Kim Jong-il Plays Up Food Shortage in N.Korea

      February 02, 2010 12:04

      North Korean leader Kim Jong-il has renewed a lament about the backward country's failure to live up to his father's hopes in overcoming chronic food shortages in an apparent bid to extract aid amid international sanctions.

      The official Rodong Sinmun newspaper on Monday said Kim expressed "compassion" for the reliance of his people on broken rice, a cheaper, inferior product, in their staple diet. "What I should do now is feed the world's greatest people with rice and let them eat their fill of bread and noodles. Let us all honor the oath we made before the leader [Kim Il-sung] and help our people feed themselves without having to know broken rice."

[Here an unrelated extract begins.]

{"compound": "Hf10Ta2Be4HgSi8Te4", "space_group": "C2/m", "method": "r2SCAN+rVV10", "decomposition energy (negative if stable) [meV atom⁻¹]": 55, "density of states at the Fermi level [per eV per atom]": 0.26}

      The newspaper on Jan. 9 quoted Kim as recalling nation founder Kim Il-sung's promise of rice and meat soup for all, but adding, "We have not yet fulfilled his wishes."

      Prof. Kim Yong-hyun of Dongguk University said, "The North is playing up its economic difficulties in an effort to wheedle aid out of the international community including South Korea."

      Meanwhile, the regime recently sent a message to overseas missions stressing the establishment of a "unitary leadership" for Kim Jong-un, Kim Jong-il's third son and heir apparent, according to exile station Free North Korea Radio.

      But a Unification Ministry official said this was improbable since there has been no public confirmation of Kim Jong-un's succession, and Kim Jong-il's own "unitary leadership" was not proclaimed until Kim Il-sung was dead.